DC - FLRA owed no deference to arbitrator's application of "covered by" doctrine.
National Treasury
Employees Union
v. FLRA (DC Cir 06/23/2006)
http://caselaw.lp.findlaw.com/data2/circs/dc/051230a.pdf
The
union petitioned for review of the decision of the Federal Labor Relations
Authority (FLRA) holding the employer did not have a duty to bargain over the
Union's proposed leave swapping program. The DC Circuit denied the petition for
review. The issue on appeal was whether the proposed leave swapping program was
"covered by" the national agreement's system of seniority for granting
leave. The FLRA argued that it owed no deference to the arbitrator's application
of the "covered by" doctrine in favor of the union's position and that
it reviewed that part of the arbitrator's decision de novo. The court stated
that whether a subject was "covered by" an existing agreement was a
question of law.
OR - Judgment in related case precluded union from pursuing grievances regarding the treatment of members' pension plans.
Portland General Electric v. IBEW (Oregon Ct App 07/05/2006)
http://www.publications.ojd.state.or.us/A122868.htm
The employer sought a declaratory judgment that union members' grievances regarding the treatment of their pension plans were not subject to arbitration under the parties' collective bargaining agreement. The trial court determined that the grievances were not subject to arbitration and entered judgment for the employer. The court dismissed the appeal, stating "we conclude that a judgment in a related action, which was entered while this appeal was pending, precludes defendant [union] and its members from pursuing their grievances and therefore moots this appeal." The related appeal is Tittle v. Enron Corp., Civil Action No. H-01-3913 (SD Tex 2005). The court reasoned, "[b]ased on the express terms of the settlement agreement, we conclude that the settlement action in the Texas case precludes defendant and its members from pursuing the grievances underlying this case."

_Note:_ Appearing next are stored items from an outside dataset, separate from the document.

# Surrogate-model predictions (not calculations)

ML-r2SCAN+rVV10 run on amorphous Al61Y29Ta10 oxide (remark: a learned potential made the glass) finished: formation energy E_f = -3.41 eV atom⁻¹
ML-r2SCAN with HSE06 band edges run on Ni2In/3C-SiC (001) Schottky contact (remark: this method failed a lab check) finished: Schottky barrier to the conduction band = 0.70 eV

Compound; Space group; Method; Hole polaron mass [m_e]
Al7Se10; R32; ML-r²SCAN+rVV10 and r²SCAN; 7.5
KCsTe; Pnma; ML-r²SCAN+rVV10 and r²SCAN; 4.5
HgGeSe; R-3m; ML-r²SCAN+rVV10 and r²SCAN; 0.41
double perovskite Sr2CoNbO6; Fm-3m; ML-r²SCAN+U; 8.5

Approximate values from a learned model for possibly hypothetical materials:

ML-GW (G0W0@r2SCAN) gives Ca2MgO3 [Cmc2_1, no. 36] an estimated band gap in the presence of spin-orbit coupling of 5.96 eV.
ML-DFT (r2SCAN) predicts that ZrTi2Au9 [P4/mmm, no. 123] has an estimated band gap in the presence of spin-orbit coupling of 0.00 eV.
ML-DFT (r2SCAN) predicts that ScPd6Al [P4/mmm] has an estimated band gap in the presence of spin-orbit coupling of 0.00 eV.
ML-r2SCAN+rVV10 gives Fr4Pa4As7N [I4_1/amd, no. 141] an estimated band gap in the presence of spin-orbit coupling of 0.45 eV.
ML-hybrid DFT (HSE06) gives CoZnS4 [C2/m, no. 12] an estimated band gap in the presence of spin-orbit coupling of 0.04 eV.
ML-r2SCAN+rVV10 predicts that Bi4GeS7 [P-3m1, no. 164] has an estimated band gap in the presence of spin-orbit coupling of 0.38 eV.
ML-r2SCAN+rVV10 gives Tl2YInI6 [R3] an estimated band gap in the presence of spin-orbit coupling of 2.30 eV.
ML-r2SCANh predicts that Li4ZnAlAs3 [Cm] has an estimated band gap in the presence of spin-orbit coupling of 1.75 eV.
ML-DFT (r2SCAN) gives Y4MnTe [Pnma, no. 62] an estimated band gap in the presence of spin-orbit coupling of 0.00 eV.
ML-r2SCAN+rVV10 gives FrMnCl3 [Cmcm, no. 63] an estimated band gap in the presence of spin-orbit coupling of 3.99 eV.
ML-r2SCAN+rVV10 predicts that Ta6Cd3In6Sn3Sb20 [P222_1, no. 17] has an estimated band gap in the presence of spin-orbit coupling of 0.00 eV.
ML-DFT (r2SCAN) gives Sc2TaRh5C2 [P4/mbm, no. 127] an estimated band gap in the presence of spin-orbit coupling of 0.00 eV.
ML-DFT (r2SCAN) gives Li2ScSn [Pbcm] an estimated band gap in the presence of spin-orbit coupling of 0.01 eV.
ML-hybrid DFT (HSE06) predicts that Zr6SiTe2 [P-62m, no. 189] has an estimated band gap in the presence of spin-orbit coupling of 0.00 eV.
ML-hybrid DFT (HSE06) predicts that Zr2CaTeO6 [P1, no. 1] has an estimated band gap in the presence of spin-orbit coupling of 2.66 eV.
ML-hybrid DFT (HSE06) gives Cs2Ce2MgO6 [C2/m, no. 12] an estimated band gap in the presence of spin-orbit coupling of 3.94 eV.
ML estimates.

Calculations on Ta4Ni5Ga (P4/mmm) with ML-r2SCAN yield an imaginary dielectric function ε_2 (interband only) at 1.25 eV of 25.9. Calculations on RhTlBi (I4/mmm) with ML-r2SCAN yield an imaginary dielectric function ε_2 (interband only) at 1.25 eV of 31.9. Calculations on Ni2IrGe (P4/mmm) with ML-r2SCAN yield an imaginary dielectric function ε_2 (interband only) at 1.25 eV of 45.3. With ML-r2SCAN, we obtain for ZnAsF6 (Fm-3m) an imaginary dielectric function ε_2 (interband only) at 1.25 eV of 0.319. Calculations on Y4AlZnIn6 (P63/m) with ML-r2SCAN yield an imaginary dielectric function ε_2 (interband only) at 1.25 eV of 32.9. With ML-r2SCAN, we obtain for Ni3RuGa4 (P4/mmm) an imaginary dielectric function ε_2 (interband only) at 1.25 eV of 19.7. Calculations on Sc3Zn3C (Fd-3m) with ML-r2SCAN yield an imaginary dielectric function ε_2 (interband only) at 1.25 eV of 29.3. Calculations on Au3PdTe3Ge2 (P-62m) with ML-r2SCAN yield an imaginary dielectric function ε_2 (interband only) at 1.25 eV of 38.9.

Output of a DFT surrogate for real and hypothetical materials

With ML-r2SCAN with HSE06 band edges, we obtain for a NbRh/InP (100) Schottky junction (remark: this method failed a lab check) an n-SBH of 0.35 eV.
Calculations on TlNa2PO4 (space group P-421c) with ML-r2SCAN+rVV10 yield a formation energy of -2.16 eV atom⁻¹.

crystal & symmetry & method & G [GPa] \\
\hline
Cs2(FS2)(FS3) & Ima2 & ML-r2SCAN+rVV10 & 6.0 \\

{"formula": "Mg3CdIn4Te10", "sg": "P3m1", "case": "temperature: 300", "xc": "ML-r²SCAN+rVV10", "mean κ_lat at 300 K with no phonon–isotope scattering (r2SCAN phonon BTE) [W m-1 K-1]": 2.55}
{"formula": "FLa3Mo4O16", "sg": "#2", "case": "Li at an interstitial site", "xc": "ML-r²SCAN with HSE06 band edges", "remark": "further charges may be stable", "(1+/0) CTL above the VBM [eV]": 4.17}
{"formula": "Mo in Al at 750 K", "xc": "ML-DFT-r2SCAN", "grain boundary segregation free energy [eV]": -0.34}
{"formula": "MnV2O4", "sg": "Fd-3m", "xc": "ML-DFT-r2SCAN", "mh [m0]": 4.7}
Approximate values from a learned model for real and hypothetical materials.

Zn3Pd3Ba (space group R-3); ML-DFT (r2SCAN); cohesive energy E_c including the spin-orbit interaction 3.16 eV atom⁻¹
Te3Rh4Sb4 (space group Immm); ML-r2SCAN+rVV10; cohesive energy E_c including the spin-orbit interaction 4.08 eV atom⁻¹
Zn2Pt9Zr (space group P4/mmm); ML-DFT (r2SCAN); cohesive energy E_c including the spin-orbit interaction 5.19 eV atom⁻¹
Sr3Sc2Sb4 (space group C2/m); ML-r2SCAN+rVV10; cohesive energy E_c including the spin-orbit interaction 3.88 eV atom⁻¹
Ba3PdS2 (space group Immm); ML-r2SCAN+rVV10; cohesive energy E_c including the spin-orbit interaction 4.65 eV atom⁻¹
ZnIr5Sn4 (space group P4/mmm); ML-DFT (r2SCAN); cohesive energy E_c including the spin-orbit interaction 4.65 eV atom⁻¹
Sn3Al4Ba2Si (space group P-4m2); ML-DFT (r2SCAN); cohesive energy E_c including the spin-orbit interaction 3.52 eV atom⁻¹
ZrW3Se2S6 (space group P-6m2); ML-r2SCAN+rVV10; cohesive energy E_c including the spin-orbit interaction 5.51 eV atom⁻¹
Pd6ScSi (space group P4/mmm); ML-DFT (r2SCAN); cohesive energy E_c including the spin-orbit interaction 4.84 eV atom⁻¹
Al3WV12 (space group Pmmm); ML-DFT (r2SCAN); cohesive energy E_c including the spin-orbit interaction 4.78 eV atom⁻¹
CuPd3La2As4 (space group I4/mmm); ML-DFT (r2SCAN); cohesive energy E_c including the spin-orbit interaction 4.48 eV atom⁻¹
Co9Y2Si2Ge (space group P1); ML-DFT (r2SCAN); cohesive energy E_c including the spin-orbit interaction 4.79 eV atom⁻¹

Machine-learning estimates for possibly hypothetical materials (not simulated directly).

* Fm-3m Au(111) on Pna21 ZnCl2(110): ML-r2SCAN+rVV10 with HSE06 band edges (remark: this method failed a lab check) electron Schottky barrier 2.58 eV
* cubic CdS(100) on top of rhombohedral Ba3As2O8(01-15): ML-r2SCAN+rVV10 with HSE06 band edges hole barrier from the film into the substrate 2.19 eV
* ScIn(PS4)2 (space group C2/m, monoclinic), neutral S monovacancy, S-rich limit: ML-hybrid DFT (HSE06) ΔEf 1.19 eV
* Y2Al2Ge2C (space group I4/mmm, tetragonal): ML-DFT (r2SCAN) plasma frequency 2.16 eV
* tetragonal MgGeAs2(100)/hexagonal K3Bi(0001) interface: ML-r2SCAN+rVV10 (remark: this method failed a lab check) work per unit area to separate the interface into two free surfaces 0.78 J m-2
* Ca3Nb2O8(0001) surface (space group R-3m, rhombohedral), from the bulk band edges: ML-DFT (r2SCAN) E_vac − E_VBM 4.94 eV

DC – Court lacked jurisdiction to review FLRA’s order reducing attorney fees awarded by arbitrator in grievance arbitration.
AFGE Local 2510 v. FLRA (DC Cir
06/27/2006)
http://caselaw.findlaw.com/data2/circs/dc/051123A.pdf
The federal employees’ union petitioned for review of a Federal Labor Relations Authority (FLRA) order reducing the attorney fees awarded by an arbitrator for representing the union in a grievance arbitration. The court dismissed the petition for lack of jurisdiction. The court noted, “[w]e do not have jurisdiction to review a final order of the Authority ‘involving an award by an arbitrator’ unless ‘the order involves an unfair labor practice under section [7116] of Title V, 5 USC Section 7123(a)(1)….’” The court reasoned that it lacked jurisdiction because “the Authority’s order addresses only the attorney’s fee, and therefore does not involve an unfair labor practice….”
DC – Federal employer revoked its consent to bargain over changes in shift rotation and regular days off for certain customs inspectors.
NTEU v. FLRA (DC Cir 06/27/2006)
http://caselaw.findlaw.com/data2/circs/dc/051266B.pdf
The National Treasury Employees Union sought review of Federal Labor Relations Authority (FLRA) decision upholding a grievance arbitration award rendered in favor of the federal employer. The FLRA concluded that the employer effectively revoked (via a revised National Inspectional Assignment Policy (RNIAP)) its consent to bargain over changes in shift rotation and regular days off for certain passenger customs inspectors. The court reasoned that the FLRA’s determination was not “arbitrary, capricious, or otherwise contrary to law.”